In the past several months we've seen mounting evidence left and right that Apple intends to not only enter, but -- in my estimation -- also revolutionize the budding smartwatch industry later this year. However, just how significant a profit machine the iWatch could be for Apple remains open to debate. So as we head toward an action-packed second half for Apple, let's look at some numbers to at least try and gauge the iWatch's broader financial implications for Apple investors.
Step 1: How big will smartwatches become?
If financial assumptions aren't your thing, this article might not be for you. Thankfully market researcher and forecasting firm IDC has come to our rescue in our attempt to hang some hard numbers on the iWatch opportunity.
According to IDC, 2014 will be a breakout year for the smartwatch. By their calculations, the global market for wearable computers, a term they use to encompass other wearables like fitness bands as well as smartwatches, will reach 19.2 million this year. Perhaps more importantly, this emerging gadget category will reach 111.9 million units shipped in 2018, good for an annual average growth rate between then and now of 78.4%.
As noted above, IDC lumps both lower-tech wearbles like Nike's Fuel Band and more advanced smartwatches like Apple's eventual iWatch into the same category here. However, there's plenty of reason to think that, especially as time goes on, the more advanced smartwatches will increasingly cannibalize their lower-end brethren as their various functionalities get integrated into smartwatches. Case in point, Nike already pre-empted this inevitability earlier this year when it announced it would stop producing the hardware for its highly popular FuelBand to focus exclusively on the software side of the thing.

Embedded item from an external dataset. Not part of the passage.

DFT results

BaPdI4O12 in P1, triclinic; SCAN; unit cell dimension a 5.794 angstrom; b 7.336 angstrom; unit-cell parameter c 8.040 angstrom; lattice angle α 105.32 deg; lattice angle β 94.04 deg; interaxial angle gamma 112.80 deg
InBiBa2Se5 in Cmc21, orthorhombic; rev-vdW-DF2; unit cell dimension a 4.341 angstrom; b 19.143 angstrom; unit-cell parameter c 13.185 angstrom [experimental value: a = 4.328, b = 19.117, c = 13.181 Å (293 K, diffraction, on the paper's own axes)]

So for simplicity's sake, we'll assume that these figures represent smartwatch shipments entirely. Again, not perfect, but enough to get some kind of plausible barometer for the size of the smartwatch market in which Apple will eventually operate.
Step 2: How much will the iWatch cost?
Ding, ding! Round 2 of assumptions coming your way. At present, higher-end smartwatches such as Samsung's Galaxy Gear 2 and Qualcomm's Toq smartwatches cost in the neighborhood of $249 to $299, and it's probably fair to assume that given Apple's penchant for high-end pricing it won't price its smartwatch much lower than this rage, so we'll go with $299 as a base case estimate.
Step 3: Estimate market share
Now, finally we need to get a handle on just how much of this smartwatch market Apple will be able to capture at our assumed price. There are a lot of ways to skin this cat.
Reports of Apple's initial build plans for 2014 alone claim the tech giant expects to ship between 10-15 million, so that could be a good starting point for year 2014 iWatch sales. Assuming Apple follows its usual playbook and makes the iWatch available in time for the holiday shopping season, this could generate between roughly $3 and $4.5 billion in Apple's FYQ1 2015. This would represent between 5-8% revenue growth in its first quarter alone. Looking at 2015 as a whole, BMO Capital Markets recently estimated that the iWatch would reach a 10% penetration rate for Apple's currently installed base of iPhones. Under this assumption, the iWatch would ship some 33.5 million devices in all of Apple's FY 2015, for a fresh revenue stream of $8.3 billion.
Switching to the long-term and IDC's estimate of 111.9 million units shipped in 2018, Apple's market share for other products at the time of their 5-year anniversary could prove instructive. For instance, Apple's iPhone was able to garner 18.7% of the global smartphone market in 2012. And although a pretty drastic assumption, this would yield only 20.9 million units shipped, well below BMO's 2015 estimates in the above paragraph.
Foolish bottom line
More than anything, I hope you've taken these figures with a healthy dose of skepticism as they're by no means a sure thing. At the same time, hopefully the logic driving some of these assumptions seems reasonable enough at least.
More importantly, if these numbers are to be believed, it would mean that the Apple iWatch would be massively overhyped, as it would only represent a drop in the bucket relative to Apple's already-massive sales base. This has been a key concern tempering investors' bullishness on Apple for some time. Ultimately, only time will tell whether or not these figures made even the slightest bit of sense. However, if they prove true, Apple investors might do well spending more time focused on Apple's still immense growth opportunity with the iPhone 6 instead.